Georgia Bulldogs hope to close the deal vs. South Carolina

VIDEO: Georgia basketball coach Tom Crean speaks about his team prior to Wednesday's game against South Carolina. Video By Chip Towers.

Wednesday night is Nic Claxton bobblehead night at Stegeman Coliseum. The Georgia Bulldogs would much rather have the real Claxton.

Claxton, who would have been a junior on this team, is instead making his way in the NBA. That means Georgia once again will have to play an SEC opponent without a bona fide “rim protector.”

That has been a problem for the Bulldogs all season, no more glaringly than in the last outing, Saturday against Alabama. The Crimson Tide scored dozens of point-blank baskets off dribble-drives before finally getting the best of the Bulldogs, 105-102 in overtime.

That loss left Georgia in a bit of a desperate situation as it gets set to host South Carolina (14-9, 6-4 SEC) in Wednesday’s 6:30 p.m. game (SEC Network). The Bulldogs (12-11, 2-8) remain 10-3 at home this season, and another near-capacity crowd is expected to snap up those Claxton bobbleheads. But the Bulldogs have to find a way to win or render this as another write-off season toward what seems like a perpetual rebuild.

“We are so close in these games,” Georgia coach Tom Crean said, practically wincing at the mention. “In (the last) three losses, depending on how we got to that point, there were numerous chances to win the game. That’s what we have to understand. We are very, very close.”

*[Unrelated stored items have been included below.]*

Simulation summary

r2SCAN predicts that CuNi3O6 (P-1) (remark: the magnetic order is undecided) has a net moment of 0.10 μB/atom.

r2SCAN predicts that scheelite-type yttrium orthovanadate(001) surface has a surface energy of 0.84 J/m2.

r2SCAN+U predicts that BaCo(PO4)F (P2_12_12_1) has an energy of formation of -2.80 eV/atom.

r2SCAN predicts that BaPdO3 (Pm-3m) has an energy of formation of -1.48 eV/atom.

phonons at Γ and the response to a field (r2SCAN+rVV10) gives AgBi2Se3Cl (C2/m) (temperature: 900, bands: hse06, carriers: electrons, doping: 19) a static permittivity, as AMSET was given it of 46.0 and a polar phonon's effective energy of 18 meV.

r2SCAN+rVV10 gives the (010) surface of Y2Se3 (Fddd) a surface energy of 0.61 J/m2.

r2SCAN's bands with HSE06's correction to the gap (with spin-orbit coupling) predicts that Bi3Mo2SbO12 (P1) (temperature: 900, doping: 19) has a calculated band gap with spin-orbit coupling, negative for an overlap of 2.82 eV.

r2SCAN+U gives NaSrVF6 (P212121) a lowest optical vibration at Γ of 38 cm⁻¹.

The Bulldogs held significant second-half leads in those past three games: Missouri by 20, Florida by 22 and Alabama by 12. They’ve simply been unable to sustain.

The biggest issue is on defense. Georgia rank 13th in the SEC in points allowed (75.1 pg) and field-goal percentage defense (.450) and 12th in rebounding (36.5).

A lot of those issues can be traced to missing a guy like Claxton, an athletic 6-foot-11 player who led the SEC in blocked shots and deflections last season.

The Bulldogs already were short-handed to that end when they gave walking papers to 6-foot-9 sophomore Amanze Ngumezi in December. Since then, Georgia has only 6-9 junior Rayshaun Hammonds and 6-8 freshman Toumani Camara doing much in the way of helping. Shot-blocking and rebounding does not come naturally to either player, though they’re doing their best.

“I’ll play whatever position they put me at; I’ve been doing that all my life,” said the 235-pound Hammonds, who was a 4-star prospect out of Norcross. “Whatever Coach needs me to do, I’ll play that position. I’m built for it. I don’t complain about it. I love playing down there.”

Hammonds has been holding his own. He leads the team with 7.3 rebounds per game and has 12 blocks, the same as 6-5 freshman Anthony Edwards. Camara leads the Bulldogs with 14 blocked shots, but trails three other players on the team with 4.2 rebounds per game.

“What hurts us more than anything else is how we guard the dribble,” Crean said. “We’ve got to guard the dribble better. We have to be in a better position of help defensively. We’ve got to take more of an individual pride, commitment and grit.”

Perhaps the Bulldogs can take some notes from the Gamecocks. South Carolina makes its living playing defense and rebounding. The Gamecocks lead the SEC in field-goal percentage defense, at .383.

“They’re very physical, and they make it tough for you to run your half-court offense with the denials and the way they get into the bodies of the screeners,” said Crean, whose team fell victim to that style of play 66-46 last year in Columbia. “They know what they want to do: A lot of high-low, they’re very quick in the back court, so they can play inside out, they can play outside-in, they’ll challenge us off the dribble.”

Georgia has shown it can get the rim, too, especially with the recent emergence of freshman Sahvir Wheeler. The 5-10 point guard drove his way to a career-high 24 points and added eight assists against Alabama and has averaged 20 points and six assists in the past two games.

On Saturday, Wheeler became the first Georgia freshman to reach 100 assists in a season since Dustin Ware in 2009. He has 100 now, with at least nine games to go, including the SEC tournament.

Wheeler hopes there’s more games than that ahead and believes there can be.

“We’re doing our best,” Wheeler said. “The ‘young’ excuse, there’s no more need for that. We can’t say that anymore. In the SEC, nobody cares about how old or young you are. We just have to keep doing our best.”